Kiran Subbaiah / Texts by KS / Meta-Dilemma


Without your dilemma what would you be left to deal with? Surely the washing machine would break down now and then, your paycheck may get lost in the mail, or your mother-in-law may not have been keeping too well lately. You can have all these accidentals to deal with, apart from the regulars – like doing the laundry or making ends meet or staying fit. You can bring them up as the excuses, chores that have taken up your time leaving you with your dilemma unresolved. That could very well be the earnest reason.

It could also be because your dilemma (only the most important one of course) is irresolvable, but that is something you are not so sure about. If you had been sure that your dilemma was irresolvable, you would have happily renounced dealing with it. Until that is ascertained you have no choice - your dilemma haunts you. The choice you do have is as to which of the two you confer greater priority, your life – or your dilemma.

You could concentrate on improving the life you live, try and procure for yourself the best the world has to offer; French cuisine, horse riding, happy ended movies - innocent indulgences to distract you from, if not make you oblivious of your dilemma – at least from time to time.

Or you could make your dilemma the center of focus and invest all the time you can salvage to meditate on it. All the other things in life should be kept well away from encroaching upon your meditation. Then indeed you must live by the most modest of means, like a monk - a voluntary prisoner of your conviction.

Judging by the experience of dealing with your dilemma so far, you realize that you have indeed made progress. Although nowhere near resolved, you have come to understand it better. You’ve checked its grounds out in significant detail, caught a few hints that have inspired hope and the motivation to work towards possible solutions.

Some revelations were slow in coming, through a mixed process of toil and pleasure - like giving birth. Others occurred by accident, at poetic moments illuminated by an unusual collision of mind and world, when you weren’t necessarily dealing with your dilemma and just carrying on with usual life. These micro enlightenments suggest the possibility of a greater enlightenment - the ultimate emancipation from your dilemma.

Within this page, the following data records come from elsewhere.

{"formula": "TiTcNiAl", "sg": "F-43m", "xc": "PBEsol+DMFT", "largest lasting moment of a d shell in the paramagnet [μB]": 0.058, "largest instantaneous moment of a d shell [μB]": 1.582}
{"formula": "Mg8TiSi3O16", "sg": "Pm", "xc": "HSE06 hybrid DFT", "onset of strong absorption (10 per μm) [eV]": 6.982, "reflectance at 589 nm [%]": 6.080, "refractive index at 589 nm": 1.655, "extinction coefficient at 589 nm": 0.000, "refractive index at 193 nm": 1.915, "extinction coefficient at 193 nm": 0.000}
{"formula": "Ag3Mn3VS8", "sg": "R-3m", "case": "biaxially strained by +0.75% in the (0001) plane", "xc": "SevenNet-l3i5 (machine-learned potential)", "volume [Å³ per atom]": 19}
{"formula": "AlAsO4 (aluminum arsenate)", "sg": "C2221", "case": "biaxially strained by -2% in the (001) plane", "xc": "SevenNet-l3i5 (machine-learned potential)", "energy relative to the unstrained cell [meV/atom]": 1.763, "mean in-plane stress, positive in tension [GPa]": -0.880}
{"formula": "Nb3VCr2Co2", "sg": "Pmm2", "xc": "HSE12s", "density of states within about 0.4 eV of the Fermi level [states/eV per atom]": 0.484}
{"formula": "C4H8N3O4P", "sg": "P1", "case": "pressure: 3 GPa", "xc": "HSE06+BSE", "binding energy of the lowest direct exciton [eV]": 1.419, "energy of the lowest bright exciton [eV]": 3.209, "refractive index at 589 nm with excitons": 1.911}
{"formula": "L21 Ni2CuSn", "case": "+1.5% uniaxial deformation along [001]", "xc": "DFT-LDA", "density of states within about 0.2 eV of the Fermi level [states/eV per atom]": 0.541, "mean Fermi velocity [10⁵ m/s]": 6.221}
{"formula": "TaMo3S8", "sg": "Imm2", "case": "fixed TaMo3Se8 cell", "xc": "rev-vdW-DF2", "density of states within about 0.4 eV of the Fermi level [states/eV per atom]": 0.278}
{"formula": "HfZr2Pt4Ge2Si2", "sg": "Immm", "xc": "HSEsol", "density of states within about 0.4 eV of the Fermi level [states/eV per atom]": 0.185}
{"formula": "CoNiV2As4", "sg": "P-3m1", "xc": "PBEsol+DMFT", "computed band gap [eV]": 0.0}
{"formula": "MnPd8", "sg": "I4/mmm", "case": "-1.5% biaxial strain in the (110) plane", "xc": "HLE17", "density of states within about 0.2 eV of the Fermi level [states/eV per atom]": 0.897, "spin polarisation near the Fermi level [%]": -36.40, "largest spin moment on one atom [μB]": 4.360}
{"formula": "LaAu", "sg": "Pnma", "xc": "HSE06 hybrid DFT", "computed band gap [eV]": 0.0}
{"formula": "Ni3Ir2Si5", "sg": "C2/m", "xc": "r2SCAN meta-GGA", "volume [Å³ per atom]": 12}
{"formula": "LaCe2Sn3Bi6", "sg": "C2/m", "xc": "r²SCAN+D3(BJ)", "density of states within about 0.4 eV of the Fermi level [states/eV per atom]": 1.348}
{"formula": "Au8Pb2Sb", "sg": "C2/m", "xc": "r2SCAN meta-GGA", "density of states within about 0.4 eV of the Fermi level [states/eV per atom]": 0.330}
{"formula": "C13H10N4S5", "sg": "C2", "xc": "rVV10", "formation energy [eV per atom]": 0.1}
{"formula": "CsSc5S8", "sg": "C2/m", "xc": "r2SCAN meta-GGA", "volume [Å³ per atom]": 23}
{"formula": "C4H5N3O2", "sg": "P1", "case": "-2% uniaxial deformation along [010]", "xc": "r²SCAN+D3(BJ)", "remark": "doubtful: it relaxed to a cell whose proportions differ from the given one's by over 8%", "mean electron effective mass [electron masses]": 2.54}
{"formula": "Hg2CdTe3", "sg": "P-3m1", "xc": "HISS", "computed band gap [eV]": 0.0}
{"formula": "Zn2TiTe4", "sg": "I-42m", "xc": "PET-OMAD-S (machine-learned potential)", "remark": "without LO-TO splitting", "highest zone-center phonon frequency [cm⁻¹]": 285}
{"formula": "Al7P6Sb", "sg": "Cm", "case": "+1.5% uniaxial strain along [010]", "xc": "HSE06 hybrid DFT", "computed band gap [eV]": 1.3}
{"formula": "ZnAl4As4Te", "sg": "R3m", "xc": "DFT (PBEsol)", "remark": "doubtful", "static dielectric constant": 12}
{"formula": "Sc4ZnCdGa2", "sg": "P4/mmm", "xc": "SevenNet-0 (machine-learned potential)", "remark": "without LO-TO splitting", "highest zone-center phonon frequency [cm⁻¹]": 171}
{"formula": "Mg2Co2Sn", "sg": "P4/mbm", "xc": "SevenNet-l3i5 (machine-learned potential)", "elastic constant C44 [GPa]": 35.65, "Poisson's ratio (Hill average)": 0.366, "longitudinal speed of sound in a polycrystal [km/s]": 4.316, "transverse speed of sound in a polycrystal [km/s]": 1.984, "elastic Debye temperature [K]": 261.7}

The latter of the revelations suggests that it may be best to bestow equal importance to both: dealing with your dilemma, and aspiring for better means to live. A monk in the midst of acquisitions: like a lotus leaf in water (or a droplet of water on a lotus leaf). Then, if at the end, your dilemma remained unresolved you would feel comforted by the coziness you create for yourself in life… your home, friends, grandchildren. Complementarily, with the fragments of knowledge and momentary illuminations you gather in the course of pursuing your dilemma now and then, you will not have to regret finding yourself at the end of your life, in a spiritual vacuum. Your dilemma will keep you company in your deathbed. That’s indeed the best bet. The one most people take.

I’m not sure whether this fourth option I propose here is actually possible, but if you managed to renounce both worldly possessions and the spiritual quest, live like a monk and ignore your dilemma, you probably won't fare badly either. Wandering through the world with no motives whatsoever, or just sitting back and watching the world pass by on its course, you might chance upon something most obscure and yet incredibly fascinating that no one can fathom.